Lust: A detailed examination of my trip to a bookstore.
When I go through the door, it’s like entering a new world. Lots of new worlds. As many worlds as there are books.
I like the silence, the hush, the sense of expectation. People are quiet in bookstores, they stand alone and gaze at books, their minds already half away. SOmetimes they pick up a book and flick through it’s pages with a delicate touch. The book purrs under the notice, catlike. (Books are cats to me. Loved but indifferent to you.)
I wander in bookstores. I drift around tables, touching covers, picking up the odd book and reading the blurb. I spend a few minutes in front of the ‘beautiful books’ section, wishing I could justify another copy of Jane Eyre just for that pen-and-ink cover. I can’t. I drift some more.

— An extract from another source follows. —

Heusler Co2MnTi (No. 225) was studied in r2SCAN+rVV10 (remark: doubtful), where its net magnetic moment equals 1.3 μB per atom.
tetragonal CsCoO2 (No. 129) was studied in LDA+U (remark: not the ground state; doubtful: it relaxed to a cell whose proportions differ from the given one's by over 8%), where its net magnetic moment equals 1.0 μB per atom.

I feel at peace in bookstores. A combination of factors – the smell, the colours, the presence of those books, all those billions of words – it has a weight to it, which no matter how unhappy I am makes me feel better. I usually find my way to one of three sections – Sci-Fi and Fantasy, Horror, or Crime. Sometimes I amble through the fiction section, but only when I’m looking for something in particular. When I just want to get a new book, not caring which. I go straight to one of the former three.
This is where I start acting like a Booksexual (Librosexual? Bibliosexual?) in earnest. I touch the books. I stroke them. Lift them to my nose and sniff them. I treat them like a person treats their lover. The only thing I don’t do is stick them inside me because a: don’t want to be arrested b: don’t want to be banned and c: papercuts OW. But I love them. In this moment I am poised on the edge of something magnificent – discovery, friendships, love, all of those things could wait for me in here. I stroke my thumb along the pages.
Once I’ve bought the book, I’m impatient. I get it home, and immediately sit down to immerse myself in its world, know it’s characters, feel it properly. It usually only takes me a few hours to read a standard novel if I have no distractions, and that first read through NEVER has distractions. If the book is good, I get lost in it and finishing it leaves me in that strange, disconnected space where nothing feels right.
If the book is bad, I am angry and disappointed in the same way as if I’d been lied to by a friend. My expected journey is spoiled. My love was misused. My money was spent on something not wothwhile. I am dissatisfied.
I’ve been denied my deserved climax, the emotional connection I want from books. The writer has taken it from me. I am furious.
And that, children, that feeling? That is where vicious reviews come from.